PLYMOUTH — Foreign direct investment already creates more than 43,000 jobs in the Granite State. During a recent forum at Plymouth State University, representatives of business, academia and government explored ways of bringing in more of it.
Co-hosted by PSU and the New Hampshire Department of Business and Economic Affairs, the Oct. 11 forum was highlighted with a presentation made by three Plymouth educators: Jonathan Dapra, assistant professor of management; Roxana Wright, professor of management; and Chen Wu, associate professor of economics.
The three discussed foreign direct investment (FDI), defined as when businesses from one country invest in firms in another one. Dapra and Wright later led a discussion on how New Hampshire can attract and grow more such investment.
The United States is the world’s largest recipient of FDI, with some $4.34 trillion in 2018, according to reports prepared by Dapra, Wright and Wu.
And while New Hampshire is “not a top destination of direct investments as compared to other states,” it nonetheless “benefits from the diversity of FDI,” the reports said, “with patterns of activity that match and support overall economic progress.”
At present, 43,300 jobs are “directly supported” by FDI in the state, thanks to investments from 24 countries through 186 companies operating in 46 industries.
Canada, the United Kingdom and Germany are the top three sources of FDI money coming to New Hampshire.
Most of that money, 70 percent, is concentrated in the state’s three southernmost counties, said Dapra, with Hillsborough alone having 40 percent, and most of it is going into high tech.
“There are potential opportunities for spillovers of foreign investment from the south further to the north,” wrote Dapra, Wright and Wu, and the potential “to grow foreign-business presence in the less FDI-represented northern region of the state is also optimistic.”
They noted that even Sullivan County, which has the least FDI, attracts it from seven countries.
In what he described to forum attendees as an FDI “primer,” Dapra said “FDI all comes down, again, to the benefits,” among them increased revenues; potentially exports; jobs; innovation; and entrepreneurism.

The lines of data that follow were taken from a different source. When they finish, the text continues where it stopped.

First-principles data

CuH4GaO4 (space group P2/m)
functional: PBE+D3
theoretical band gap: 0.00 eV

SnPI (space group Cm, no. 8)
functional: HSE06@PBE
theoretical band gap: 0.96 eV

Pb₂F₂ClBr (space group P4mm, no. 99), +1.5% axial strain in the [100] direction
functional: HSE
theoretical band gap: 4.06 eV

MgGe2ZrO5 (space group P3m1), +1.5% biaxial strain in the (0001) plane, other dimensions held
functional: r²SCAN
theoretical band gap: 1.33 eV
{"formula": "Te-Si-Ge glass (20 at.% Si and 16 at.% Ge, balance Te)", "xc": "r²SCAN", "remark": "a learned potential made the glass", "low-frequency dielectric constant": 16.7}
{"formula": "aluminum silicon hafnium oxide glass (Al0.47Si0.31Hf0.22O1.765)", "xc": "r²SCAN+rVV10", "remark": "a learned potential made the glass", "density [g/cm³]": 4.458, "Young modulus [GPa]": 119, "average number of nearest neighbors per cation": 4.75, "mean bond length [Å]": 1.846, "formation energy per atom [eV atom⁻¹]": -3.22}
{"formula": "Si-Al-O glass (cation ratio Si:Al = 83:17)", "xc": "a learned potential", "density [g/cm³]": 2.255, "number density [atoms/nm³]": 67.63, "coordination number averaged over all cations": 4.01}
{"formula": "amorphous In47Zn32Si13Sn8 oxide", "xc": "r²SCAN", "remark": "a learned potential made the glass", "low-frequency dielectric constant": 13.9}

Task: estimate the rev-vdW-DF2 result for ZnMe2 adsorbed on bare Rh(111) (coverage 1.01 per nm², reacted: split into ZnCH3 (on Rh) and CH3 (on Rh), 1 Zn-C bond opened).
Answer: shortest bond length between an Zn atom of the adsorbate and an Rh atom of the surface 2.61 Å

DFT results

When SnAu₂Ba (space group R-3m) is calculated with SevenNet-0 (machine-learned potential), the formation energy per atom is -0.65 eV atom⁻¹.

Computed values

With r2SCAN+D3(BJ)-ATM, we obtain for monoclinic Mg2CdZn3O6 in Cm a ΔHf of -1.96 eV atom⁻¹.
With WC, we obtain for the (110) surface of CsCl-type RhIn in Pm-3m (11.3 Å film) a DOS near EF (about ±0.2 eV) of 0.406 states/eV per atom.
With HSE06@PBE, we obtain for a rhombohedral InGaS3(10-10) slab in R32 (film thickness 3.7 Å) a VBM depth below vacuum of 7.08 eV.
With MACE-MPA-0 (machine-learned potential), we obtain for cubic Tl3Ag in Fm-3m a Voigt–Reuss–Hill shear modulus of 0.59 GPa, a Young's modulus (Voigt–Reuss–Hill average) of 1.76 GPa, a highest zone-center phonon frequency of the computed cell of 61.81 cm-1 and a Poisson's ratio (Voigt–Reuss–Hill average) of 0.490.
With PBE+D3(BJ), we obtain for a sheet of MgSn2O3 in C2/m (2 layers) an E_vac − E_CBM of 3.12 eV.
Calculations on a neutral Mo vacancy defect (Vac_{Mo}) in hexagonal ordered W0.5Mo0.5Se2 in P-6m2 (+0.75% biaxial (0001) strain, 24-atom supercell, elemental reference states) with PBE+D3(BJ) yield a defect formation energy of 5.33 eV.
Calculations on orthorhombic Li4SrCaNb4O14 in Amm2 with MACE-MPA-0+D3(BJ) (machine-learned potential) yield a highest zone-center phonon frequency of the computed cell of 867.8 cm-1.
When HgTe (F-43m) is measured, the volume is 33.85 Å³/atom (diffraction). With PET-OMAD-S (machine-learned potential), we obtain for cubic HgTe in F-43m a mean atomic volume of 34.7 Å^3/atom.
Calculations on a neutral Li interstitial defect (Li_{i}) in monoclinic ordered Hf0.25Ti0.75O2 in P2 (24 atoms per supercell, pure elements as reference) with PET-OMat-S (machine-learned potential) yield a defect formation energy of -0.99 eV.
Calculations on monoclinic CoNiGeSi in P21 with r2SCAN yield a DOS near EF (about ±0.2 eV) of 0.421 states/eV per atom.
With PET-OMAD-S (machine-learned potential), we obtain for Al substituting for Hg in potarite (PdHg) in P4/mmm (1 in 16) a substitutional energy of -1.10 eV.
Calculations on an orthorhombic YbH2(110) slab in Pnma (film thickness 5.9 Å) with r2SCAN (remark: 4f levels left out) yield an E_vac − E_CBM of 1.48 eV.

Simulation summary

When BaCdPCl (R3m) is calculated with PET-MAD-S 1.6 (machine-learned potential), the min. optical phonon freq. at Γ (imag. as negative) is 72.45 cm-1.

We ran PET-OMat-S (machine-learned potential) on FeSi₂Ta₂ (P4/mbm) (at 6 GPa) and found that its atomic volume is 14 Å3/atom.

When GaGePt₆ (I4̄2m) is calculated with HSE06 hybrid DFT, the average DOS within approximately ±0.2 eV of the Fermi level is 0.411 states/eV per atom.

We ran DFT (PBEsol) on CrIrTiZn (F4̄3m) (spins parallel) and found that its total magnetic moment per atom is 0.7 μB per atom.

When Ba₂BiO₆Sb (Cm) is calculated with r2SCAN meta-GGA, the calculated energy band gap is 0.8 eV.

We ran r2SCAN-L on rhombohedral vanadium sesquioxide and found that its total magnetic moment per atom is 0.8 μB per atom.

We ran DFT-LDA on ordered FeAl₁.₅Ga₀.₅ (Fd3̄m) (on the lattice of Fe2Al3Si) and found that its average DOS within approximately ±0.4 eV of the Fermi level is 0.643 states/eV per atom.

When FPoRb₃ (Pm3̄m) is calculated with DFT-LDA, the atomic volume is 31 Å3/atom.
Simulation summary

We ran r2SCAN+rVV10 on tetrakis(dimethylamido)hafnium adsorbed on a full inhibitor layer of 3-hexyne (bound by hexyne → C6H9* + ½ H2; 3.0 per nm²) on bare Pt(111) (1.67 nm² cell) (remark: not checked against measurements) and found that its energy change on adsorption of the intact molecule (negative if bound) is -0.78 eV.
We ran optB88-vdW//r2SCAN+rVV10 on WF6 adsorbed on a full inhibitor layer of bis(dimethylamino)dimethylsilane (bound by SiMe2(NMe2)2 + H* → SiC4H12N* + C2H7N; 2.1 per nm²), less one molecule per cell, on amorphous SiO2 with 4.1 OH per nm² (1.45 nm² cell) (remark: not checked against measurements; one patch of a glass that a learned potential made; the reference layer relaxed to a lower form; the slab has a lower form) and found that its energy change on adsorption of the intact molecule (negative if bound) is -0.58 eV.
When trimethylaluminium adsorbed on a full inhibitor layer of aniline (bound by aniline + OH* → C6H6N* + H2O; 4.5 per nm²), less one molecule per cell, on a-Al₂O₃ with an OH site density of 7.2 sites/nm² (A = 1.11 nm² per cell) is calculated with rev-vdW-DF2//r2SCAN+rVV10 (remark: not checked against measurements; one patch of a glass that a learned potential made; the slab has a lower form), the energy change on adsorption of the intact molecule (negative if bound) is -0.85 eV.
When (ethylcyclopentadienyl)(pyrrolyl)ruthenium adsorbed on a-Ta₂O₅ with an OH site density of 4.7 sites/nm² (A = 1.27 nm² per cell) is calculated with HSE06-D3(BJ)//r2SCAN+rVV10 (remark: not checked against measurements; one patch of a glass that a learned potential made; the slab has a lower form), the energy change on adsorption of the intact molecule (negative if bound) is -2.18 eV.
When MoO2Cl2 adsorbed on a full inhibitor layer of 3-hexyne (bound by hexyne → C6H9* + ½ H2; 3.3 per nm²) on clean (110) facet of Mo (A = 1.54 nm² per cell) is calculated with rev-vdW-DF2//r2SCAN+rVV10 (remark: not checked against measurements; the adsorbed precursor is ionized, so this holds only at about one per cell), the energy change on adsorption of the intact molecule (negative if bound) is -0.56 eV.
When bis(ethylcyclopentadienyl)ruthenium adsorbed on bare W(110) (1.13 nm² cell) is calculated with rev-vdW-DF2//r2SCAN+rVV10 (remark: this method missed its lab check on desorption; crowded by its periodic images; the adsorbed molecule has a nearly broken bond), the energy change on adsorption of the intact molecule (negative if bound) is -3.82 eV.
We ran optB88-vdW//r2SCAN+rVV10 on tricarbonyl(trimethylenemethane)ruthenium adsorbed on a full inhibitor layer of ethanol (bound by EtOH + OH* → C2H5O* + H2O; 5.9 per nm²), less one molecule per cell, on a-HfO₂ with an OH site density of 6.7 sites/nm² (A = 1.19 nm² per cell) (remark: not checked against measurements; one patch of a glass that a learned potential made) and found that its energy change on adsorption of the intact molecule (negative if bound) is -0.81 eV.
When pentakis(dimethylamido)tantalum adsorbed on bare Co(0001) (0.84 nm² cell) is calculated with RPBE//r2SCAN+rVV10 (remark: not checked against measurements; crowded by its periodic images), the energy change on adsorption of the intact molecule (negative if bound) is 0.65 eV.
When tetrakis(dimethylamido)hafnium adsorbed on a full inhibitor layer of 2,2,6,6-tetramethyl-3,5-heptanedione (enol) (bound by Hthd → C11H19O2* + ½ H2; 1.9 per nm²) on bare Ru(0001) (1.57 nm² cell) is calculated with optB88-vdW//r2SCAN+rVV10 (remark: not checked against measurements), the energy change on adsorption of the intact molecule (negative if bound) is -0.87 eV.
We ran r2SCAN+rVV10 on bis(tert-butylimido)bis(dimethylamido)molybdenum adsorbed on native oxide of tungsten, modeled as amorphous WO₃ with 4.1 OH per nm² (A = 1.46 nm² per cell) (remark: not checked against measurements; one patch of a glass that a learned potential made) and found that its energy change on adsorption of the intact molecule (negative if bound) is -1.53 eV.
When SiHCl3 adsorbed on bare Si₀.₅Ge₀.₅(100) slab whose surface dimers are buckled with p(2×2) periodicity (A = 1.22 nm² per cell) is calculated with optB88-vdW//r2SCAN+rVV10 (remark: not checked against measurements; one random arrangement of the alloy), the energy change on adsorption of the intact molecule (negative if bound) is -0.51 eV.
When (dimethylamino)trimethylsilane adsorbed on OH-terminated a-MoO₃ (4.1 OH/nm²) as a model for molybdenum native oxide (A = 1.46 nm² per cell) is calculated with rev-vdW-DF2//r2SCAN+rVV10 (remark: not checked against measurements; a lower, reacted state exists; an electron probably moves on adsorption; one patch of a glass that a learned potential made; the adsorbed molecule is an ion), the energy change on adsorption of the intact molecule (negative if bound) is -0.82 eV.
We ran rev-vdW-DF2//r2SCAN+rVV10 on MoO2Cl2 adsorbed on a full inhibitor layer of ethanol (bound by EtOH + OH* → C2H5O* + H2O; 4.5 per nm²) on hydroxylated monoclinic ZrO2(-111), with 4.5 bridging OH per nm² (1.33 nm² cell) (remark: not checked against measurements; includes a rearrangement of the surface) and found that its energy change on adsorption of the intact molecule (negative if bound) is -1.45 eV.
When MoF6 adsorbed on a full inhibitor layer of butylphosphonic acid (bound by BuPO3H2 → PC4H10O3* + ½ H2; 5.6 per nm²), less one molecule per cell, on clean TiN(100) (A = 1.78 nm² per cell) is calculated with rev-vdW-DF2//r2SCAN+rVV10 (remark: not checked against measurements; it binds more strongly between the inhibitors; the adsorbed precursor is ionized, so this holds only at about one per cell), the energy change on adsorption of the intact molecule (negative if bound) is -1.21 eV.
When tetrakis(dimethylamido)hafnium adsorbed on a full inhibitor layer of benzotriazole (bound by benzotriazole + NH2* → C6H4N3* + NH3; 3.4 per nm²), less one molecule per cell, on a-Si₃N₄ with an areal density of 4.3 per nm² for NH₂ and 4.3 per nm² for NH (A = 1.16 nm² per cell) is calculated with r2SCAN+rVV10 (remark: not checked against measurements; one patch of a glass that a learned potential made; the slab has a lower form), the energy change on adsorption of the intact molecule (negative if bound) is -1.05 eV.
When tetrakis(dimethylamido)hafnium adsorbed on 4H-SiC(0001), with one H on each top Si atom (0.98 nm² cell) is calculated with optB88-vdW//r2SCAN+rVV10 (remark: not checked against measurements; on the hexagonally stacked one of this polytype's two terraces), the energy change on adsorption of the intact molecule (negative if bound) is -0.83 eV.
We ran optB88-vdW//r2SCAN+rVV10 on HfCl4 adsorbed on a full inhibitor layer of bis(dimethylamino)dimethylsilane (bound by SiMe2(NMe2)2 + H* → SiC4H12N* + C2H7N; 2.0 per nm²) on amorphous TiO2 with 4.1 OH per nm² (1.46 nm² cell) (remark: not checked against measurements; one patch of a glass that a learned potential made) and found that its energy change on adsorption of the intact molecule (negative if bound) is -1.22 eV.
We ran optB88-vdW//r2SCAN+rVV10 on butanethiol adsorbed on bare TiC(100) (1.21 nm² cell) (remark: not checked against measurements) and found that its energy change on adsorption of the intact molecule (negative if bound) is -1.07 eV.
We ran rev-vdW-DF2//r2SCAN+rVV10 on (dimethylamino)trimethylsilane adsorbed on Si(100)-(2×1), with one H on each dimer atom (1.18 nm² cell) (remark: not checked against measurements) and found that its energy change on adsorption of the intact molecule (negative if bound) is -0.45 eV.
When tricarbonyl(trimethylenemethane)ruthenium adsorbed on a full inhibitor layer of butanethiol (bound by BuSH → C4H9S* + H*; 5.1 per nm²), less one molecule per cell, on bare C54-TiSi2(001) (1.57 nm² cell) is calculated with rev-vdW-DF2//r2SCAN+rVV10 (remark: not checked against measurements; includes a rearrangement of the surface; the slab has a lower form), the energy change on adsorption of the intact molecule (negative if bound) is -0.36 eV.
When HfCl4 adsorbed on a full inhibitor layer of (dimethylamino)trimethylsilane (bound by SiMe3(NMe2) + H* → SiC3H9* + C2H7N; 2.8 per nm²), less one molecule per cell, on Cu₂O(100) with 5.6×10¹⁴ cm⁻² bridging OH (copper native oxide model) (A = 1.43 nm² per cell) is calculated with rev-vdW-DF2//r2SCAN+rVV10 (remark: not checked against measurements; includes a rearrangement of the surface), the energy change on adsorption of the intact molecule (negative if bound) is -1.33 eV.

Crystal	Space group	Method	Shear modulus G [GPa]	Young's modulus [GPa]	measured
Li₆PbZn	R-3m	r²SCAN+rVV10	18	44	-
La₂P₃Pd₆	P-62m	r²SCAN	49	130	-
AsN₃Th₃	R-3	r²SCAN+rVV10	50	131	-
AuZn₄	I4/m	r²SCAN	21	59	-
ScHf2N3	Immm	r²SCAN	186	450	-
Ca₃Ge₂MgO₈	P2₁/c	r²SCAN	44	116	-
GeLi₃Mg₅Sb₃	R3m	r²SCAN	33	78	-
zirconium tin carbide MAX phase	-	r²SCAN	87	215	Young's modulus 178 GPa (211 MAX phase)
r2SCAN + T-matrix and Boltzmann transport run on 3C-carborundum, point defect Clᵢ, [defect] = 1×10²⁰ cm⁻³, q = +1, ignoring scattering from mobile carriers (remark: this method missed its lab check on dopants that give free carriers; the defect's scattering is probably a little low; may not be converged in the phonon mesh) finished: phonon heat conductivity at a temperature of 200 K = 361 W/(m·K), phonon heat conductivity at a temperature of 400 K = 186 W/(m·K), phonon heat conductivity at a temperature of 600 K = 130 W/(m·K)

{"compound": "W2Nb2CN", "space_group": "P3m1", "method": "PET-MAD-S 1.6 (machine-learned potential)", "bulk modulus [GPa]": 262}
{"compound": "ordered Cd0.25Hg0.75Te0.75Se0.25", "space_group": "Cm", "method": "Stillinger-Weber (force field)", "bulk modulus [GPa]": 45}
{"compound": "ordered Zr0.5Ti2.5Sn", "space_group": "I4/mmm", "method": "SevenNet-l3i5 (machine-learned potential)", "bulk modulus [GPa]": 109}
{"compound": "ScInAlN3", "space_group": "P3m1", "method": "PET-OMAD-S (machine-learned potential)", "bulk modulus [GPa]": 209}
{"compound": "In3Ti3AlAs7", "space_group": "R3m", "method": "MACE-MPA-0 (machine-learned potential)", "bulk modulus [GPa]": 49}
{"compound": "ordered Hg0.25Cd0.75S0.25Te0.75", "space_group": "R3m", "method": "GGA-PBEsol", "bulk modulus [GPa]": 44}
{"compound": "CGe2Si2", "space_group": "R3m", "method": "GGA-PBEsol", "bulk modulus [GPa]": 90}
{"compound": "Hf4ZnN2S", "space_group": "P-6m2", "method": "GGA-PBEsol", "bulk modulus [GPa]": 175}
Co2SbTe2 (P63/mmc) | r²SCAN+rVV10 | mean Bader charge (Co): -0.05 e | mean Bader charge (Sb): 0.23 e | mean Bader charge (Te): -0.07 e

The benefits come with long-term sustainability, he said, adding that the best FDI is achieved when Business, Academia and Government form a ‘triad” to promote it.
He hoped that the PSU forum “is the start of a conversation” about FDI and making New Hampshire an even more welcoming place for FDI.
Wu pointed out that even during the Great Recession, foreign companies were expanding in New Hampshire, with Wright stressing that “these companies are here to stay.”
Whether by building from scratch, merger or acquisition, the majority of foreign-owned businesses in New Hampshire are of small-to-moderate size and therefore have the potential for expansion, said Wright. In addition to creating jobs, those companies are “really investing” in human resources and leadership training, she said, as well as on product development and research-and-development.